February 01, 2010 by Dennis Neely

The station camp bustled. Like a protective shroud hovering over the weathered lodges, the breakfast fire's white smoke hung in the upper branches of the pines and oaks. Sun streaks pierced the lush canopy and dissipating smoke, foretelling of a pleasant, 18th century morning.

Jon Bertolet's Chesapeake Bay retriever lapped water, then watched the quiet preparations. Rick Evans donned a red blanket coat and fetched his fusil. Jeff Nieman slung a hunt-stained, linen haversack against his left hip and tucked his shooting pouch and horn under his right arm. Norm Blaker pulled on a dark-blue hunting shirt trimmed with ample rows of tan-colored fringe, all the while grumbling about Ron LaClair's snoring.

Impatient, LaClair jerked the canvas flap of his tent closed, wished his companions success and with long, determined strides, strolled into the glade. One by one the backwoodsmen slipped into the waiting forest. Two ridges east, Evans and Bertolet struck off to the southeast; favoring a lame hip, Blaker hobbled southwest; and Nieman and I pushed farther east.

"jay…jay…" two blue jays cooed contented, yet with a hint of urgency, hoping for a chance to scream the morning's first warning; the huntsmen gave them no cause.

Moccasins whispered. The air smelled dewy, warm and sweet. Foot-thick, white pines along with similar-sized oaks, maples and the occasional hickory peppered the rolling hills. In the solemn woodland hush, oak leaves clattered, wispy grass scratched and yellowing ferns rattled, all jostled by a butterfly's breath of wind.

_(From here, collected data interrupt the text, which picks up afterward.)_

compound, space group, functional, result
BeZnSi2P4, I-4, DFT (r2SCAN), ρ 2.97 g/cm³; signed distance to the hull of all other phases (positive above) 10 meV per atom; cohesive energy 3.94 eV per atom
MgIrIn5, P4/mmm, DFT (r2SCAN), ρ 8.26 g/cm³; signed distance to the hull of all other phases (positive above) 78 meV per atom; cohesive energy 3.11 eV per atom; D(E_F) 0.41 per eV per atom
Ta₂NiRh₅, "Pbam, No. 55", revTPSS, ρ 13.97 g/cm³; D(E_F) 0.65 per eV per atom
Sr₂Zn₆Si₃, "P6̄2m, No. 189", DFT (r2SCAN), ρ 5.13 g/cm³; signed distance to the hull of all other phases (positive above) 18 meV per atom; cohesive energy 2.73 eV per atom; D(E_F) 0.19 per eV per atom
MgIrIn₂, "Cmcm, No. 63", DFT (r2SCAN), ρ 9.15 g/cm³; signed distance to the hull of all other phases (positive above) 17 meV per atom; cohesive energy 3.72 eV per atom; D(E_F) 0.34 per eV per atom
Pt₆Cu₅Sn, "Immm, No. 71", r2SCAN+rVV10, ρ 15.93 g/cm³; signed distance to the hull of all other phases (positive above) 1 meV per atom; cohesive energy 5.30 eV per atom; D(E_F) 0.37 per eV per atom
SrRu₂Zn₂B, "P4/mmm, No. 123", DFT (r2SCAN), ρ 7.15 g/cm³; signed distance to the hull of all other phases (positive above) 30 meV per atom; cohesive energy 4.17 eV per atom; D(E_F) 0.63 per eV per atom
MgMnTe₂, "P4̄m2, No. 115", r2SCAN+rVV10, ρ 4.32 g/cm³; signed distance to the hull of all other phases (positive above) 19 meV per atom; cohesive energy 3.35 eV per atom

"Hear that squirrel bark?" Nieman whispered. "It's between us and Ron. They're finally coming out."

We sat for another hour, basking in the sun's warmth, our backs against opposite sides of a red oak. Then a black squirrel scurried down an angled limb of a twisted oak, 40 paces distant, and swished from sight. Nieman's intense eyes scoured the leafy refuge. He arose and began a slow stalk. The woodsman stopped 20 paces from the oak, and never breaking concentration, signaled me to circle east, down the hill and around to the oak's far side. Twenty minutes later, a gnarly knothole explained the squirrel's escape.

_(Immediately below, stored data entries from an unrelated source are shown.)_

Within DFT-PBEsol, a S(F) center in cubic europium(II) fluoride (substitution level 1/16) is found to have a density of states within about 0.4 eV of the Fermi level of 0.385 states/eV per atom, a spin polarisation near the Fermi level of 98.77 %, a net spin moment of the cell of 55 μB and a largest spin moment on one atom of 6.596 μB.
the Cd1 O3 Pd1 (010) surface (Cc, No. 9) (14.2-Å-thick slab) was studied in SevenNet-l3i5+D3(BJ) (machine-learned potential), where its surface energy equals 0.6 J/m².
Within PET-MAD-S 1.6+D3(BJ) (machine-learned potential), Sn5GeN8 (Pm) (remark: doubtful: the cell and its end members may not have kept one structure) is found to have an energy of mixing from Ge3N4 and Sn3N4 in the P63/m structure of 32.59 meV/atom.
Within HSE06@PBE, a sheet of Ga2TeSe (P3m1) (2 layers) is found to have a calculated band gap of 1.6 eV. In experiments on GaTe0.5Se0.5 (alloy, monoclinic, C2/m), the band gap is 1.8 eV (nanostructure, photoluminescence).
An In(Ge) center (site 1 of 2) in 4H-germanium (In doping level: 12.5%) was studied in RPBE (remark: doubtful), where its net spin moment of the cell equals 0.211 μB and its largest spin moment on one atom equals 0.073 μB.
the B2 ruthenium aluminide (110) surface (4.2-Å-thick slab) was studied in DFT-PBEsol, where its work function equals 4.8 eV.
As1 Mo1 P3 W1 (Cm, No. 8) was studied in r2SCAN+rVV10, where its density of states within about 0.4 eV of the Fermi level equals 0.331 states/eV per atom.
the A-gadolinia (0001) surface (11.5-Å-thick slab) was studied in DFT-PBEsol, where its net moment equals 2.8 μB per atom.
Within PBE+rVV10L, BiSbSeTe2 (C2/m) (remark: doubtful: it includes the strain energy of another functional's geometry) is found to have an energy of formation of -0.2 eV per atom.
Within optB86b-vdW, a Sb(Te) center in Mo2 S1 Se2 Te1 (P3m1, No. 156) (substitution level 1/4) (remark: doubtful: it includes the strain energy of another functional's geometry) is found to have a substitution energy of 0.9 eV.
Fe1 Mn2 Ni1 (P4mm, No. 99) was studied in PET-OMat-S (machine-learned potential), where its shear modulus (Hill average) equals 76.18 GPa, its Young's modulus (Hill average) equals 185.0 GPa, its elastic constant C11 equals 236.2 GPa, its elastic constant C12 equals -21.89 GPa, its elastic constant C13 equals 94.15 GPa and its elastic constant C33 equals 188.7 GPa.
Within DFT-PBEsol, a V(Zr)⁰ center in C1 Hf2 N3 Zr2 (P3̄m1, No. 164) (32-atom supercell, referenced to the pure elements) is found to have a defect formation energy of 5.2 eV.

A ways off, the distinctive crack of Blaker's long rifle set the jays hollering. With buoyed spirits, we ventured north, skirting a cranberry bog. Two smoothbore blasts rolled through the forest. "Rick and Jon found something, too," Neiman said with a wide smile.

Beyond the bog, our course turned west, through a thick jack pine stand and into a hilly area where oaks outnumbered pines. The still-hunt burned a long hour, and then we happened upon a wagon trail. Nieman led the way. Ever alert for unexpected danger and constantly checking the back trail, our moccasins edged north, unraveling the moss-covered ruts.

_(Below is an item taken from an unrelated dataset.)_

Computed values

Within binary-encounter-Bethe (BEB) theory on Hartree-Fock orbitals with an ωB97M-V threshold, gaseous SiMeI3 (name: triiodo(methyl)silane) (remark: not checked against measurements) is found to have a total electron-impact ionization cross section at 70 eV of 20.6 Å², a total electron-impact ionization cross section at 100 eV of 18.9 Å², a total electron-impact ionization cross section at 200 eV of 13.8 Å², a total electron-impact ionization cross section at 500 eV of 7.62 Å² and a total electron-impact ionization cross section at 1000 eV of 4.50 Å².
Within binary-encounter-Bethe (BEB) theory on Hartree-Fock orbitals with an ωB97M-V threshold, gaseous AgS (name: silver monosulfide) (remark: not checked against measurements; Hartree-Fock's electronic state may differ from DFT's) is found to have a total electron-impact ionization cross section at 70 eV of 9.20 Å², a total electron-impact ionization cross section at 100 eV of 8.81 Å², a total electron-impact ionization cross section at 200 eV of 7.00 Å², a total electron-impact ionization cross section at 500 eV of 4.19 Å² and a total electron-impact ionization cross section at 1000 eV of 2.57 Å².
Within binary-encounter-Bethe (BEB) theory on Hartree-Fock orbitals with an ωB97M-V threshold, gaseous InF(NH2) (name: amidofluoroindium) (remark: not checked against measurements) is found to have a total electron-impact ionization cross section at 70 eV of 7.11 Å², a total electron-impact ionization cross section at 100 eV of 7.25 Å², a total electron-impact ionization cross section at 200 eV of 6.30 Å², a total electron-impact ionization cross section at 500 eV of 4.04 Å² and a total electron-impact ionization cross section at 1000 eV of 2.55 Å².
gaseous ZnH(SiMe3) (name: hydrido(trimethylsilyl)zinc) was studied in binary-encounter-Bethe (BEB) theory on Hartree-Fock orbitals with an ωB97M-V threshold (remark: not checked against measurements), where its total electron-impact ionization cross section at 70 eV equals 15.7 Å², its total electron-impact ionization cross section at 100 eV equals 15.1 Å², its total electron-impact ionization cross section at 200 eV equals 11.9 Å², its total electron-impact ionization cross section at 500 eV equals 7.10 Å² and its total electron-impact ionization cross section at 1000 eV equals 4.38 Å².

"The whole business of the hunter consists of a succession of intrigues," Joseph Doddridge wrote of the 18th century woodsmen. "From morning till night he was on the alert to gain the wind of his game, and approach them without being discovered. If he succeeded in killing a deer, he skinned it and hung it up out of the reach of the wolves, and immediately resumed the chase till the close of the evening, when he bent his course towards his camp; when arrived there he kindled up his fire, and together with his fellow hunter cooked his supper. The supper finished, the adventures of the day furnished the tales for the evening," (Notes on the Settlement and Indian Wars…, McClain Publishing Company, Parsons, WV, 1996, pg. 101).

Three days into August of 2009, the Traditional Muzzleloading Association's online members' forum breathed new life into Doddridge's words: "Squirrel season opens here in Michigan next month," Ron LaClair posted. "I think we talked last year about getting together for a squirrel camp/hunt...whatdaya think...can we make it happen this year?"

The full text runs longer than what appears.